Architecture In (E)motion
When you think about architectural photography, you probably don’t think about (e)motion: the focus is on the project, not on people engaging with it. Whether it's office photography or exterior photography, traditional architectural photography is frequently created using a clean canvas, devoid of people.
Maple Grove Central Park Splash Pad, Stantec
Fridley City Hall, BKV Architects
But I believe this is a lost opportunity. Including people in architectural images brings a static image to life. It ignites the imagination by adding human emotion. It shapes the narrative, or story of the project, subtly suggesting the likely content of the conversations that resulted in the ultimate design.
Brickhouse Restaurant, Shea Design
In spite of the conventional view of architectural photography, I suggest to my clients, architects, interior designers, and others, that this is not an “either/or” decision, but rather, one that is a “both/and.” We commit to taking the clean canvas shots of the building, and we also choose how to bring motion and/or human energy to the images. This is why I call these photographs “Architecture in (E)motion.”
Homestead Visitor's Center, South Dakota. JLG Architects
The result is that my clients have award-winning, building-only photos that can be used for architectural competitions, and they also have a portfolio of lively, (e)motion filled photos that are well-suited to use in marketing. (E)motion adds a softer, rounder dynamic human element to the solid static character of empty built spaces.
Private Residence, Mom's Design|Build
As one of the most experienced Minneapolis commercial photographers, I collaborate with the entire design team to understand why each element was included in the project. Sometimes I am able to learn about what a client specifically requested; other times, it becomes clear that the architect or designer’s imagination and experience added an unexpected element that changed the way people move, work or live in the space.
Eau Claire City Hall, JLG Architects
People in these pictures are never props; they help tell the story of the project. They are active; a person walking through a scene can be blurred, as if the viewer looked up at that moment and saw them passing by. Using photographic techniques we can obscure the identity of the people in the photo. We also get signed releases to allow us to use recognizable, clear, and focused images of people. This choice provides our clients with control and options, should styles change over time.
Logan Park Wading Pool, Minneapolis. Stantec
People also bring scale to an image and help the viewer understand the volume and geometry of the space. We usually shoot the space at slow shutter speeds without people first so we can maximize Depth of Field and luminosity. Then we reshoot the same scenes at faster shutter speeds with people when the scene requires it and subjects are available or cast specifically for the project. We take a series of shots to ensure we get just the right amount of movement, or to capture people when they are at their best. The result is that my clients receive both “A” and “B” versions of the final images, with and without people.
Otsego Middle School, Stahl Construction
With homage to our social media culture I also shoot photos that feature people with a secondary emphasis on the architecture. These photos are not staged; they are more organic and in-the-moment, often shot with a handheld camera rather than one locked down on a tripod. Half of my work is photographing people.
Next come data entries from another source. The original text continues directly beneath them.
Calculated properties

Compound; System; Theory; Result
first transition state in the aqueous cleavage of the Si-C bond of Si(OH)3-CH2SiH3 (a cluster model of SiC or SiCO) by two HF; "3 further explicit waters, etchant at 1 mol/L, its parts already together, associative path; at this point: Si-F forms"; B3LYP-D4/C-PCM; "Si-C distance (bond to the leaving group) 1.856 Å; magnitude of the imaginary frequency 139 cm-1; Si-F distance (forming bond) 2.213 Å; angle between the forming bond and the bond to the leaving group 85 degrees"
gas-phase silylation TS for SiH(CH3)3 + Si2H6 → CH3SiH(CH3)SiH3 + SiH3CH3; singlet path; ωB97X-D3(BJ); "Si-C distance (breaking bond) 2.33 Å; Si-C Mayer bond order (breaking bond) 0.40; Si-Si distance (breaking bond) 2.46 Å; Si-Si Mayer bond order (breaking bond) 0.60; Si-Si distance (forming bond) 2.67 Å; Si-Si Mayer bond order (forming bond) 0.39"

Ta3V2Si (space group Cmmm) was studied in OFR2 (remark: doubtful: it includes the strain energy of another functional's geometry), where its energy of mixing from V5Si and Ta5Si in the Cmmm structure equals 20.8 meV/atom.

Computed values

crystal, symmetry, theory, wavenumber of the lowest-lying optical phonon at the Brillouin zone centre (negative if imaginary) [1/cm]
intermetallic FeCo3Ga4, "P4/mmm, no. 123", PBEsol, 100.4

Computed values

La2I3Cl3 (space group Cm) by DFT (r2SCAN) → calculated density 4.58 g/cm^3, energy relative to the most stable decomposition products 40 meV/atom, cohesive energy of the solid 4.19 eV/atom
orthorhombic Li2KP (space group Pmmn) by r2SCAN+rVV10 → calculated density 1.63 g/cm^3, energy relative to the most stable decomposition products -12 meV/atom, cohesive energy of the solid 2.59 eV/atom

Computed values

crystal  system  functional  remark  quadrupole interaction constant C_Q of the ⁷¹Ga nucleus [MHz]
amorphous InGaZnO4 with a low mass density of 5.53 g cm⁻³  Ga atom (bonded to 4 O; 3.93 Å from the defect) at an O vacancy (charge +2; the missing O was bonded to 1 In, 1 Ga and 1 Zn; nearest metals Zn at 2.4 Å, In at 2.5 Å, Ga at 2.7 Å, Zn at 3.0 Å and In at 3.2 Å)  HSE06 on r²SCAN geometries  such values missed their lab check; a learned potential made the glass  18.7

Besides traditional portraits, I shoot captured moments of people so viewers get a sense of the true personality of both the individual and the business they work for. Used in conjunction with other architectural images, these photos leverage the emotional impact of a project by communicating how people feel about being in the space.
Private Residence, Ground One Enterprises
Because of my extensive experience directing and posing people, I know how to communicate, give understandable direction, and coach spontaneity out of them. Before I even pick the camera up, I’ll engage them in conversation to get them relaxed. After taking some time, I’ll pick up the camera and seamlessly begin to take pictures. More than once, I’ve heard people say, “I didn’t even realize you were shooting!”